[ACTIVITY 1]
Using the Beeman excerpt, decide whether each statement agrees with it: (a) Mr. Lagow offered land on the edge of the league for 50¢ an acre; (b) all the lumber for the first frame house came from East Texas; (c) the house was set back to make room for St. Charles street. For each one, answer yes or no and quote the words of the excerpt that settle it.
[ACTIVITY 2]
In one to three sentences, explain why the father had to pay $640 for his section, according to the Beeman excerpt.
[ACTIVITY 3]
According to the Beeman excerpt, which of the children lives in Arkansas?

[EXCERPT PROVIDED]
====

Pays Double Price for Choice Land.
     "When father picked a place to settle at Beeman's Cemetery, he was not aware that the had planted himself right in the center of the Thomas Lagow league.  As soon as he made this discovery, he wrote to Mr. Lagow, offering to buy a section of the land.  Mr. Lagow replied, that if he wanted a section in the middle of the league, he would charge him $1 an acre for it, but if he would take it on the edge of the league, he might have it for 50¢ an acre.  But, father insisted on taking the land he had already occupied, and he, accordingly, had to pay $640 for the section.

Eighty-Four Years in Dallas.
     "When I married in 1865, I built a log house, a few yards north of the site of my present residence.  A few years later, I substituted a frame house, getting part of the lumber from the White Rock mill, and part from East Texas.  When Owenwood addition was opened three years ago, it was necessary to set my house back in order to make room for St. Charles street.  Some of the pine lumber used in my first frame house was used in the building of the house I now occupy.  I have been living practically in the same place since 1865.  I have four children living: Cleve and Ira Beeman, and Mrs. Katie Herrin, of Dallas, and Melton Beeman, of Arkansas."

====

[DATASET EXTRACT]

Calculated properties

Within PBE0-D3(BJ) on r2SCAN+rVV10 geometries, the reaction Si-H + NH3 → Si-NH2 + H2 of one molecule with one Si-H bond in hydrogenated amorphous silicon carbonitride (SiCN:H) with 39% H (modelled as Si36N22C28H54) (at one 1.49 Å bond picked as typical, with the attacked Si bonded to 2 H and 2 C, and the leaving H to 1 Si) (remark: the glass is a bond-switching model) is found to have a calculated electronic gap of the cell at k = 0 before the gas molecule enters of 5.46 eV, a calculated band gap Eg of the simulation cell (Γ point, pre-reactive complex) of 5.44 eV, a calculated Γ-point band gap of the cell at the transition state of 5.19 eV and a calculated band gap Eg of the simulation cell (Γ point, product) of 5.46 eV.
La/Mo co-substituted Pca2₁ ZrO2 (La on 6.25% of cation sites, Mo on 3.12% of cation sites) (stress-free, Zr29La2MoO64 SQS supercell, one configuration) was studied in r2SCAN+rVV10, where its cell volume per cation equals 34.65 Å^3 and its mean polar off-site displacement of the anion sublattice from fluorite equals 0.274 angstrom.
Within DD-r2SCAN, interstitial Ag in α-quartz SiO2 (space group P3221) (in its lowest form at each charge) (remark: a doubtful state; not checked against measurements) is found to have a min eig(Pij), elastic dipole tensor, q = -1, EF − E_VBM = 0 (positive for expansion) of 6.6 eV, a middle principal elastic dipole moment at charge -1, Fermi level at VBM (sign convention: positive expands the crystal) of 8.3 eV and a P_max(q = -1, EF = E_VBM), largest eigenvalue of the elastic dipole tensor (positive = expansion) of 17.3 eV.
Within ωB97M(2)//PBE0-D3(BJ), the gas-phase reaction InF3(NH2Me) → InF3 + MeNH2 (remark: this method missed its lab check) is found to have a BDE_298 of 152.9 kJ mol⁻¹.
Within transition-state theory on r2SCAN-D4//PBE0-D3(BJ), the gas-phase reaction Sn(iBu)4 → SnH(iBu)3 + Me2C=CH2 (remark: not checked against measurements) is found to have a log10[k∞(200 °C)/s⁻¹] of -16.6, a log10[k∞(300 °C)/s⁻¹] of -11.3 and a log10[k∞(400 °C)/s⁻¹] of -7.6.
the gas-phase dissociation FCO⁻ (much stretched) → CF + O⁻ was studied in ωB97M-V//ωB97X-D3(BJ) (remark: not checked against measurements), where its dissociation energy (T = 0 K) equals 7.77 eV.
the elementary step SiI* + H* → HI* + Si* on NiSi(111) with mixed Ni/Si termination was studied in harmonic transition-state theory on RPBE//rev-vdW-DF2, where its log10 of the site-normalized forward rate constant in s⁻¹ at unit coverages, 200 °C equals -4.5, its log10 of the site-normalized forward rate constant in s⁻¹ at unit coverages, 300 °C equals -1.4, its log10 of the site-normalized forward rate constant in s⁻¹ at unit coverages, 400 °C equals 0.7 and its log10 kb (s⁻¹ per site, unit coverages) at 300 °C equals 11.2.
Within PBEsol + dilute-defect thermodynamics, RhAl (space group Pm-3m) (0.2 at.% excess Al) (remark: the same calculation in r2SCAN missed its lab check on diffusion in compounds) is found to have an effective activation energy for Al vacancy-mediated diffusion at 300 °C (formation + migration) of 4.00 eV, an effective activation energy for Rh vacancy-mediated diffusion at 300 °C (formation + migration) of 3.52 eV, a total effective activation energy Q for diffusion by the Al antisite/vacancy defect pair at 300 °C, sum of formation and migration terms of 4.62 eV, a total effective activation energy Q for diffusion by the Rh antisite/vacancy defect pair at 300 °C, sum of formation and migration terms of 8.22 eV, an effective activation energy for divacancy-mediated diffusion at 300 °C (formation + migration) of 4.00 eV and an effective activation energy for diffusion via the Rh interstitial at 300 °C (formation + migration) of 8.52 eV.
Within PBE0-D3(BJ)//ωB97X-D3(BJ), the ligand redistribution SiH(CH3)3(g) + SiH2Cl2(g) → SiCl(CH3)3(g) + SiH3Cl(g) (remark: not checked against measurements) is found to have a ΔHr(T = 298 K) of -20.7 kJ mol⁻¹.
Within r2SCAN, a free-standing 1.77 nm thick (001) film of NbAs (space group I41md) (12 atomic layers, unlike faces with the top one Nb-terminated, with 8.3 H atoms/nm² adsorbed in an ordered layer on the top face) (remark: this method missed its lab check on elements' work functions; magnetic here, unlike the bulk, perhaps spuriously) is found to have an electron work function W, mean of the top and bottom sides of 5.21 eV.
Within PBEsol, a (110) superlattice of rutile TiO2 and SiO2 (3 and 1 cation planes in turn, stress-free, space group Pmma) (remark: not checked against measurements; functionals give different space groups) is found to have a lowest non-acoustic phonon frequency at the gamma point (48-atom cell, LO-TO splitting omitted) of 27 cm^-1 and a highest long-wavelength optical phonon frequency (48-atom cell, no longitudinal-transverse splitting) of 840 cm^-1.
Within DD-PBE0 on HSE06 geometries, interstitial N in InGaZnO4 (space group P2/m) (Ga and Zn ordered in rows, charge +2, spin 1/2, about Cs symmetry, nucleus: O with 1 N at 1.33 Å, 1 Ga at 2.09 Å and 2 In at 2.37 to 2.39 Å, 1.33 Å from the atom with the most spin) is found to have an a_iso(¹⁷O) of -19.3 MHz, a ¹⁷O anisotropic HFCC A_aniso (A∥ = A_iso + 2A_aniso) of -31.4 MHz, a CQ(¹⁷O) of -11.0 MHz and a net spin within the atom's Voronoi cell of 0.164 electrons.
Within HSE06 + transition-state theory with r2SCAN prefactors, H interstitial in amorphous In-Ga-O (In:Ga = 1:2) (independent structural model 4 with 180 atoms) (remark: a learned potential made the glass; the activation energy is too high, to judge by measurements) is found to have a diffusion activation energy of the defect (charge state +1, 100–400 °C) of 1.50 eV and an Arrhenius pre-exponential of the diffusivity as log10(D0 in cm²/s), q = +1, T = 100–400 °C of -1.8.
Within RPBE on r2SCAN geometries, Al solute in hexagonal ZrB2 (space group P6/mmm, hexagonal) (chemical-potential range limited by precipitation of the pure elements or by vacancies forming spontaneously, without other compounds as competing phases) (remark: the same calculation in r2SCAN missed its lab check; may not be converged with the cell's size; this route is in doubt) is found to have a Q (V_Zr mechanism, equilibrium, Zr-rich, from the most stable site) of 11.33 eV and an activation energy for Zr-vacancy-mediated diffusion at equilibrium under B-rich conditions, referenced to the most stable site of 6.76 eV.
an unsupported (110) nanosheet comprising 8 cationic layers of m-HfO2 (P21/c) (peroxo groups on both surfaces from 3 additional O per 38 Å² on each) was studied in r2SCAN+rVV10 (remark: not checked against measurements), where its interlayer spacing between cation layers 1 and 2 (numbered from the surface, averaged over both faces) equals 1.364 angstrom, its interlayer spacing between cation layers 2 and 3 (numbered from the surface, averaged over both faces) equals 2.167 angstrom, its interlayer spacing between cation layers 3 and 4 (numbered from the surface, averaged over both faces) equals 1.490 angstrom and its interlayer spacing between cation layers 4 and 5 (numbered from the surface, averaged over both faces) equals 2.115 angstrom.
Off-center substitutional O at the Si site in cubic Mo3Si (space group Pm-3n, cubic) was studied in LAK + defect scattering theory (remark: not checked against measurements), where its dρ_0/dc (c → 0) equals 16.7 μΩ cm per at.%.
O_i point defect near the interface of a-HfO2 on a-In3GaZn2O8 (1.0 Å into the amorphous HfO2 from interface 1, bonded to 1 In + 2 O at charge +2, bonded to 1 Hf + 1 In + 1 Zn at charge -2) was studied in TASK (remark: one site in one model; shallow levels aren't counted), where its thermodynamically stable charge state with EF at the valence band maximum of amorphous In3GaZn2O8 equals 1 e and its equilibrium defect charge in the n-type limit, EF = EC of amorphous In3GaZn2O8 equals -2 e.
Within transition-state theory on r2SCAN+rVV10, the reaction RuO4 → RuO4 (which only trades O with the surface, and is left with no bond to it) on a-WO3 surface (4.1 OH nm⁻²) representing the native oxide of tungsten (1.46 nm² surface unit cell, gas-phase pressure of 10 Pa) (remark: this method missed its lab check on sticking probabilities; one patch of a glass that a learned potential made; the saddle covers only part of the step; the saddle may be that of another motion) is found to have an activation energy of the reaction from the adsorbed state, from the local Arrhenius slope at 250 °C of 1.16 eV, a log10 of the prefactor of the reaction from the adsorbed state in s⁻¹ at 250 °C of 11.6, a log k (base 10, k in s⁻¹) for the surface reaction from the adsorbed state at 250 °C of 0.4 and a lg(rf / s⁻¹) per site, reverse reaction excluded, T = 250 °C of -5.5.
an unsupported (001) nanosheet comprising 2 cationic layers of m-Hf0.5Zr0.5O2 (P21/c) (alternating Hf/Zr atomic layers, clean surfaces) was studied in HSE06 on r2SCAN+rVV10 geometries (remark: not checked against measurements; it may have no barrier to the lower form; only metastable), where its surface energy γ (mean of both faces) equals 1.77 J m⁻², its energy difference E − Em (m: bulk monoclinic P21/c phase) equals 1468.8 meV per cation and its absolute difference in E_vac between the top and bottom surfaces equals 0.09 eV.
the reaction Al(CH3CH(CH2)CH3)(Cp)* → Al(Cp)* + CH3CH(CH2)CH3* on Al-terminated RuAl(100) was studied in r2SCAN+rVV10//rev-vdW-DF2 (remark: the same calculation in rev-vdW-DF2 missed its lab check; the saddle has no imaginary mode on a rigid slab), where its activation energy from the adsorbed reactant equals 0.76 eV.
Within r2SCAN+rVV10, TiO2 (anatase, 16 f.u.) with 4 of the O sites occupied by F and 1 of the Ti sites vacant (stress-free, lowest-energy arrangement identified) (remark: this method missed its lab check; these methods wrongly put other TiO2 phases below rutile) is found to have a ΔE_tot w.r.t. the rutile-type phase of 14.5 meV per formula unit.
An O atom (of a hydroxyl; neighbours In at 2.20 Å (which has 5 O), In at 2.23 Å (6 O), In at 2.25 Å (6 O); H at 1.012 Å; 1.01 Å from the defect) at an O vacancy holding two H (charge +2; as one H on metal and a hydroxyl; the missing O was bonded to 4 In; nearest metals In at 2.1 Å, In at 2.2 Å, In at 2.3 Å, In at 2.6 Å and In at 3.6 Å) in amorphous ternary oxide containing indium and gallium in a mole ratio of 2 to 1 was studied in r2SCAN ΔSCF (remark: a learned potential made the glass; without the cell's charged background, about 0.2 eV higher per unit of positive charge), where its core-electron binding energy shift ΔCEBE of O 1s from the O mean in the defect-free film equals 1.40 eV.
the gas-phase dissociative electron attachment e⁻ + SeH(OtBu) → Se(OtBu) + H⁻ was studied in B2GP-PLYP-D3(BJ)//ωB97X-D3(BJ) (remark: not checked against measurements), where its thermochemical reaction threshold ΔE(0 K) equals 2.31 eV.
ZrO2 + 12.5 at.% Ce (cation basis), orthorhombic Pbca, antipolar (stress-free, Zr28Ce4O64 SQS supercell, one configuration) was studied in HSE06 on r2SCAN+rVV10 geometries (remark: not checked against measurements), where its calculated Eg (counting any defect levels) equals 3.98 eV.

====

[RESPONSE BOX 1]
(a) Yes: "if he would take it on the edge of the league, he might have it for 50¢ an acre."
(b) No: "getting part of the lumber from the White Rock mill, and part from East Texas."
(c) Yes: "it was necessary to set my house back in order to make room for St. Charles street."

[RESPONSE BOX 2]
Mr. Lagow charged $1 an acre for a section in the middle of the league and only 50¢ an acre for one on the edge. The father insisted on taking the land he had already occupied in the middle of the league, so he had to pay $640 for the section.

[RESPONSE BOX 3]
Melton Beeman.